__About this task__
After the line containing "Calculations on orthorhombic", write nothing more; before it, reproduce every line of the material below exactly, starting with the first.

----

DFT results

Calculations on the etch step (*N)2SiF2 + HCOOH(g) → (*N)SiF2(OCHO) + *NH (HCOOH breaking the Si-N back bond; once the site has reacted with 1 HF; the site also has a dative bond to *NH2) on β-Si3N4(0001) with 6.0 NH2 and 6.0 NH per nm² (1.50 nm² cell) with HSE06-D3(BJ)//r2SCAN+rVV10 with a ωB97M-V cluster correction (remark: not checked against measurements; other bonds change too) yield a reaction energy from separated reactants to product of -0.71 eV.
Calculations on the reaction Sc(acac)* → Sc(CH3C(O)CHC(CH2)O)* + H* on Al/Sc-terminated Al3Sc(111) (acac: acetylacetonate) with rev-vdW-DF2 (remark: this method puts whole depositions too far uphill) yield a ΔE_rxn (species adsorbed separately) of -0.04 eV.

{"compound": "tetragonal Ba2PdCu3Ge4", "space_group": "P-4m2, #115", "method": "DFT-r2SCAN", "minimum Cu–Ge interatomic distance [Å]": 2.53, "minimum Pd–Ge interatomic distance [Å]": 2.53, "minimum Ba–Ge interatomic distance [Å]": 3.41}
First-principles data

Calculations on orthorhombic AuAg2In (Pmmm) with LDA (remark: without LO-TO splitting) yield a maximum zone-center phonon frequency (no LO-TO splitting) of 178 1/cm.

Calculations on La2Y2O4TeSe (Amm2) (+1% biaxial strain in the (001) plane) with r2SCAN yield a computed minimum direct energy gap of 2.583 eV.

Simulation summary

crystal  case  functional  shortest bond length from Ti to hydroxide [Å]  longest bond length from Ti to hydroxide [Å]  shortest bond length from Ti to water [Å]  longest bond length from Ti to water [Å]
[Ti(OH)3(H2O)3]⁺ in aqueous solution  singlet with a distorted octahedral ligand arrangement  B3LYP-D4/C-PCM with no outer waters  1.815  1.823  2.198  2.219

First-principles data

We ran r2SCAN on HSE06 geometries on the boron–platinum complex (B_Si–Pt_Si) in diamond cubic silicon in Fd3̄m, #227 (charge 0, spin 1/2, about C3v symmetry, nucleus: Pt with 1 B at 2.16 Å and 3 Si at 2.38 Å, part of the defect, 2.16 Å from the atom with the most spin) (remark: transition-metal guests' couplings missed their lab check; in a test radical the isotropic part was over 25% off the all-electron value) and found that its isotropic ¹⁹⁵Pt hyperfine coupling constant A_iso is 1152 MHz and its anisotropic ¹⁹⁵Pt hyperfine coupling constant b (A∥ = a + 2b) is 241 MHz.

Computed values

Q: What does PBEsol+DMFT give for GeMn2F6 (P-31m)?
A: The theoretical bandgap energy is 5.46 eV.

Task: estimate the DFT (r2SCAN) result for TiTaNbCo (F-43m) (remark: doubtful).
Answer: mean carrier speed at the Fermi energy 2.549 10⁵ m/s

Q: What does DFT (PBEsol) give for LiIr2AgO6 (R3) (+2% uniaxial strain along [11-20])?
A: The lattice constant a is 5.291 Å, the length of lattice vector c is 12.94 Å, the volumetric mass density is 9.334 g/cc, the average nearest-neighbor distance is 1.985 Å, the distance from oxygen to the closest atom in its first coordination shell is 1.962 Å and the distance from O to its farthest first-shell neighbor is 2.112 Å.

Task: estimate the DFT (PBEsol) result for Fe6BSi2 (P-62m) (biaxial ε∥ = -1.5%, (0001) plane).
Answer: net spin moment 1.33 μ_B/atom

DFT results

Compound  Case  Functional  Remark  O-Si bond distance [Å]  Bond length between surface O and adsorbate Si [Å]
SiO₂ (amorphous, 4.1 surface OH per nm²)  surface O atom (bonded to Si, and to Si of the adsorbate; 0.4 Å below the adsorbate-free surface's top heavy atom) beside the adsorbed product of the step O-H* + Si2Cl6 → O-Si(SiCl3)Cl2* + HCl (SiCl3 = trichlorosilyl), adsorbate coverage of 0.69 per nm²  r2SCAN+rVV10  one small patch, and a learned potential made the glass; the surface is metastable, as it has a lower form; the product may have lower forms  1.62  1.61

Calculated properties

Calculations on the etch step (*Ge)2(*GeH)GeH + HCl(g) → (*Ge)(*GeH)GeHCl + *GeH (HCl breaking the Ge-Ge back bond) on Ge(100)-(2×1):H with one H per dimer atom (simulation box with 1.28 nm² in-plane area) with transition-state theory on HSE06-D3(BJ)//r2SCAN+rVV10 (remark: r2SCAN+rVV10 missed its lab check on barriers; a lower path may exist) yield a base-10 logarithm of the reaction rate in s⁻¹ per unoccupied site, starting from the gaseous reactant at 1 Torr and 25 °C of -17.2, a base-10 logarithm of the reaction rate in s⁻¹ per unoccupied site, starting from the gaseous reactant at 1 Torr and 250 °C of -8.4, a base-10 logarithm of the reaction rate in s⁻¹ per unoccupied site, starting from the gaseous reactant at 1 Torr and 600 °C of -3.6, a log10 k (k in s⁻¹, reaction from the adsorbed state, 25 °C) of -11.9 and a log10 k (k in s⁻¹, reaction from the adsorbed state, 250 °C) of -1.6.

Simulation summary

Crystal	Case	Functional	Remark	Result
the reaction MoCp2Cl2* + O* → Mo(cyclo[CCHCHCHCH])CpCl2* + OH* on Mo(110)	-	r²SCAN+rVV10//rev-vdW-DF2	this method puts whole depositions too far uphill	Δ_rE for separately adsorbed species -2.88 eV
O-precovered Ru(0001) (7.9 × 10¹⁴ O cm⁻²): H2* → 2 H*	lateral cell area: 1.02 nm²	rev-vdW-DF2	not checked against measurements	Δ_rE for separately adsorbed species -0.09 eV
amorphous SiO2 with 4.1 OH per nm²	reaction O-H* + HfI4 → O-HfI3* + HI at a full inhibitor layer of bis(dimethylamino)dimethylsilane (bound by SiMe2(NMe2)2 + H* → SiC4H12N* + C2H7N; 2.1 per nm²), less one molecule per cell,, 1.45 nm² cell	optB88-vdW//r²SCAN+rVV10	not checked against measurements; one patch of a glass that a learned potential made; the reference layer relaxed to a lower form; the separated products may be too high; the slab has a lower form	ΔE_rxn (separated reactants → separated products) -0.40 eV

First-principles data

Formula, Symmetry, Method, Result
Sn4W4O17, P1, r2SCAN+U, atomic volume 13.5 Å3/atom
ZnBe4Se5, Cmc2_1, r2SCAN+rVV10, crystal density 4.57 g/cm3; E_hull (compound itself excluded from the hull) 16 meV atom⁻¹; cohesive energy 3.98 eV/atom
IrPS, Pca21, HSE06, theoretical minimum direct energy gap 3.34 eV
RhPt6Ge, Fm-3m, r²SCAN, E_form -0.12 eV/atom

Calculated properties

| Crystal | Case | Theory | Remark | Result |
|---|---|---|---|---|
| reaction Co(Me-amd)* → Co(CH3NC(CH3)NCH2)* + H* on Co/Si-terminated CoSi(100) | Me-amd: N,N'-dimethylacetamidinate | rev-vdW-DF2 | this method missed its lab check; the barrier may be too low, as DFT didn't follow the whole path; the top lies below the separated reactants or products | reaction barrier measured from the adsorbed reactant 0.15 eV |
| Rh(acac)3* + O* → Rh(CH$_3$C(O)CHC(CH$_2$)O)(acac)2* + OH* on Rh(111) | acac: acetylacetonate | harmonic transition-state theory on RPBE//rev-vdW-DF2 | the barrier may be too low, as DFT didn't follow the whole path | log10 of the forward reaction rate per site in s⁻¹ at unit coverages and 200 °C 3.7; log10 of the forward reaction rate per site in s⁻¹ at unit coverages and 300 °C 5.3; log10 of the forward reaction rate per site in s⁻¹ at unit coverages and 400 °C 6.5; log10(k$_{rev}$/s⁻¹) at 300 °C, per site at unit coverages 10.2 |
| initially clean anatase TiO$_2$(101) after substitution of 2.6 O atoms per nm², each by 2 Br | reaction O(surface) + Br2(g) → 2 Br(surface) + 1/2 O2(g), 1.16 nm² slab cell | HSE06//r2SCAN+rVV10 | not checked against measurements | average reaction energy from zero to this coverage 0.83 eV |
| AlH$_2$(CH$_3$O) adsorbed on the Al-terminated Al$_3$Ta(110) surface | - | rev-vdW-DF2 | - | d$_{min}$(Al_ads-Al_surf) 2.70 angstrom; nearest surface Ta distance from adsorbate Al 2.78 angstrom; nearest surface Al distance from adsorbate O 1.89 angstrom; nearest surface Al distance from adsorbate H 1.76 angstrom; intramolecular C–H bond length of the adsorbed species 1.10 angstrom; intramolecular Al–O bond length of the adsorbed species 1.87 angstrom |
First-principles data

Re-doped 2H-MoS2 monolayer (free-standing) with Re replacing Mo and a neighbouring adsorbed H atom / r2SCAN+rVV10 (remark: not checked against measurements) / formation energy when neutral (from hcp Re, H2 gas and bcc Mo) 2.74 eV
Ta_Hf in free-standing monolayer 1T-HfSe2 / rev-vdW-DF2 (remark: not checked against measurements) / formation energy when neutral (from bcc Ta and hcp Hf) 2.11 eV
substitutional In on the Mo site in freestanding 2H-MoSe2 monolayer / rev-vdW-DF2 (remark: not checked against measurements) / formation energy when neutral (from solid In and bcc Mo) 4.38 eV
substitutional In on the W site in freestanding 2H-WSe2 monolayer / r2SCAN+rVV10 (remark: a lower bound, as the guest's own compounds aren't counted; not checked against measurements) / formation energy of the neutral defect (W-rich, In from solid In) 3.81 eV / formation energy of the neutral defect (Se-rich, In from solid In) 2.19 eV
a vacancy of Te beside a vacancy of Te in the same plane in free-standing monolayer 2H-MoTe2 / rev-vdW-DF2 (remark: not checked against measurements) / formation energy in the neutral charge state (μ_Te from bulk Te) 4.64 eV / formation energy of the neutral defect under Mo-rich conditions 4.11 eV / formation energy of the neutral defect under Te-rich conditions 4.64 eV
Cl on S's site in free-standing monolayer 2H-WS2 / DFT-HSE06 (remark: a lower bound, as the guest's own compounds aren't counted; not checked against measurements) / formation energy at q = 0 under tungsten-rich conditions with Cl2 gas as the chlorine source 0.45 eV / formation energy at q = 0 under sulfur-rich conditions with Cl2 gas as the chlorine source 1.82 eV
substitutional V on the W site in freestanding monolayer 2H-WTe2 / DFT-HSE06 (remark: a hybrid suits the metal reservoir poorly; not checked against measurements) / zero-charge formation energy from bcc V and bcc W metals -0.59 eV
an adatom of Al on free-standing monolayer h-BN / r2SCAN+rVV10 (remark: not checked against measurements) / ΔH_f(q = 0) vs fcc Al 3.44 eV
Fe_Hf in free-standing monolayer 1T-HfS2 / rev-vdW-DF2 (remark: a lower bound, as the guest's own compounds aren't counted; not checked against measurements) / formation energy in charge state 0, Hf-rich conditions, with Fe in equilibrium with bcc Fe 4.85 eV / formation energy in charge state 0, S-rich conditions, with Fe in equilibrium with bcc Fe 0.14 eV
OH on S's site in free-standing monolayer 1T-SnS2 / DFT-HSE06 (remark: depends on the cell's size; not checked against measurements) / formation energy when neutral (from O2 gas, H2 gas and α-S) -1.27 eV
single O adatom on a freestanding 1T-PtS2 monolayer / r2SCAN+rVV10 (remark: not checked against measurements) / formation energy for charge state q = 0, with O2 gas as the source -0.98 eV
Cu substituting for In in free-standing monolayer InSe / r2SCAN+rVV10 (remark: not checked against measurements) / formation energy when neutral (from fcc Cu and solid In) 1.89 eV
First-principles data

With PBEsol, we obtain for BaAuSF (P4/nmm) a density of 8.011 g/cm³, a mean distance to the nearest neighbour of 2.631 Å, a lattice constant a of 4.200 Å, a lattice constant c of 9.055 Å and a mean distance from the Au site to its 4 nearest neighbours of 2.655 Å.

With r2SCAN, we obtain for NaCl-type NaBr (under an applied pressure of 4 GPa) a mean electron mass of 0.31 m_e.

With PBEsol, we obtain for LaRh3B2 (P6/mmm) a volume of 13 Å³/atom. When it is measured, the volume is 13.63 Å³/atom (diffraction).

Calculations on tetragonal Nb$_{4}$CN$_{3}$ (P4/mmm, No. 123) with PBEsol yield a density of 8.308 g/cm³, a mean distance to the nearest neighbour of 2.191 Å, a lattice constant a of 3.108 Å, a lattice constant c of 8.808 Å and a mean distance from the Nb site to its 6 nearest neighbours of 2.199 Å.

Calculations on AlB2-type MgB2 (P6/mmm) with PBE yield a volume of 10 Å³/atom. When it is measured, the volume is 9.68 Å³/atom (diffraction).

Calculations on cubic KAg$_{3}$Cl$_{4}$ (Pm$\bar{3}$m, No. 221) with PBE+D4 yield a hole mass (harmonic mean over directions) of 0.842 m_e.

Calculations on tetragonal TiSiC$_{2}$ (P$\bar{4}$m2, No. 115) (-2.4% isotropic strain within the (110) plane) with PBEsol yield a strain normal to the (110) plane of 3.170 %.

Calculations on trigonal NiAl$_{2}$ (P$\bar{3}$m1, No. 164) with LDA yield a density of states within about 0.2 eV of the Fermi level of 0.404 states/eV per atom and a mean Fermi velocity of 6.048 10⁵ m/s.

Calculations on tetragonal TaN (I4$_{1}$md, No. 109) with PET-OMAD-S (machine-learned potential) yield a volume of 11 Å³/atom. Experiment gives TaN (P6/mmm) a volume of 11.28 Å³/atom (diffraction).

With PBEsol, we obtain for rock salt BaSe a mean lattice thermal conductivity at 300 K of 8.192 W/(m K) and a mean lattice thermal conductivity at 300 K with a single isotope of each element of 8.403 W/(m K).

Calculations on tetragonal Sb$_{2}$AlNAs$_{2}$ (I$\bar{4}$m2, No. 119) with PBEsol yield a density of states within about 0.2 eV of the Fermi level of 0.378 states/eV per atom.

With HSE06@PBE, we obtain for tetragonal Sr$_{2}$ZnP$_{2}$ (I4/mmm, No. 139) a calculated smallest direct gap of 1.658 eV.

Calculations on hexagonal La$_{2}$O$_{3}$ (under an applied pressure of 8 GPa) with GW (G0W0 from PBE) yield a calculated smallest direct gap of 5.625 eV. Experiment gives La2O3 (C-form, Ia-3) an optical gap of 5.6 eV (film, onset of strong absorption, UV absorption edge).

With LDA, we obtain for hcp Ca (P6$_{3}$/mmc, No. 194) (relaxed from Cmcm) a volume of 38 Å³/atom. When Ca (Fm-3m) is measured, the volume is 43.34 Å³/atom (diffraction).

With GFN1-xTB (tight binding), we obtain for tetragonal ordered In$_{0.5}$Al$_{0.5}$P (P$\bar{4}$m2, No. 115) (uniaxial strain ε = +0.8% along [110]) an energy relative to the unstrained cell of 0.265 meV/atom and a uniaxial stress, positive in tension of 0.452 GPa.

With LDA, we obtain for B2 TiRu (Pm$\bar{3}$m, No. 221) a density of states within about 0.2 eV of the Fermi level of 0.275 states/eV per atom and a mean Fermi velocity of 6.838 10⁵ m/s.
{"compound": "In₉Pd₂Rh₅La", "space_group": "Amm2, No. 38", "method": "a learned potential, quasi-harmonic to first order, on a structure that the potential relaxed and DFT didn't", "α_c (300 K, MLIP) [ppm/°C]": 11.1}
{"compound": "Rh₆LaSr₄P₆", "space_group": "Im3̄m, No. 229", "method": "PBEsol, quasi-harmonic to first order", "orientationally averaged linear TEC α at room temperature (GGA-PBEsol) [ppm/°C]": 10.4, "mean linear CTE (300–1000 K, PBEsol) [ppm/°C]": 10.9, "PBEsol Grüneisen parameter γ at room temperature": 1.69, "(∂P/∂T)_V at room temperature from PBEsol [MPa/K]": 3.58}
{"compound": "Pd₂Ca₂H₅", "space_group": "P4/mmm, No. 123", "method": "r²SCAN+rVV10", "free-carrier plasma frequency along the direction where it is highest [eV]": 5.63, "difference between the maximum and minimum plasma frequencies [eV]": 2.80}
{"compound": "RbFeSe2", "space_group": "C2/c", "method": "r²SCAN+rVV10", "m*_DOS,e [m0]": 4.58, "electron effective mass in the lightest direction [m0]": 2.16, "electron effective mass in the heaviest direction [m0]": 11.51, "vertical energy gap from the conduction band edge to the next band up [eV]": 0.13, "valence-band DOS effective mass [m0]": 1.75, "smallest principal effective mass of holes [m0]": 0.63}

----

__Reply to the exercise__
DFT results

Calculations on the etch step (*N)2SiF2 + HCOOH(g) → (*N)SiF2(OCHO) + *NH (HCOOH breaking the Si-N back bond; once the site has reacted with 1 HF; the site also has a dative bond to *NH2) on β-Si3N4(0001) with 6.0 NH2 and 6.0 NH per nm² (1.50 nm² cell) with HSE06-D3(BJ)//r2SCAN+rVV10 with a ωB97M-V cluster correction (remark: not checked against measurements; other bonds change too) yield a reaction energy from separated reactants to product of -0.71 eV.
Calculations on the reaction Sc(acac)* → Sc(CH3C(O)CHC(CH2)O)* + H* on Al/Sc-terminated Al3Sc(111) (acac: acetylacetonate) with rev-vdW-DF2 (remark: this method puts whole depositions too far uphill) yield a ΔE_rxn (species adsorbed separately) of -0.04 eV.

{"compound": "tetragonal Ba2PdCu3Ge4", "space_group": "P-4m2, #115", "method": "DFT-r2SCAN", "minimum Cu–Ge interatomic distance [Å]": 2.53, "minimum Pd–Ge interatomic distance [Å]": 2.53, "minimum Ba–Ge interatomic distance [Å]": 3.41}
First-principles data

Calculations on orthorhombic AuAg2In (Pmmm) with LDA (remark: without LO-TO splitting) yield a maximum zone-center phonon frequency (no LO-TO splitting) of 178 1/cm.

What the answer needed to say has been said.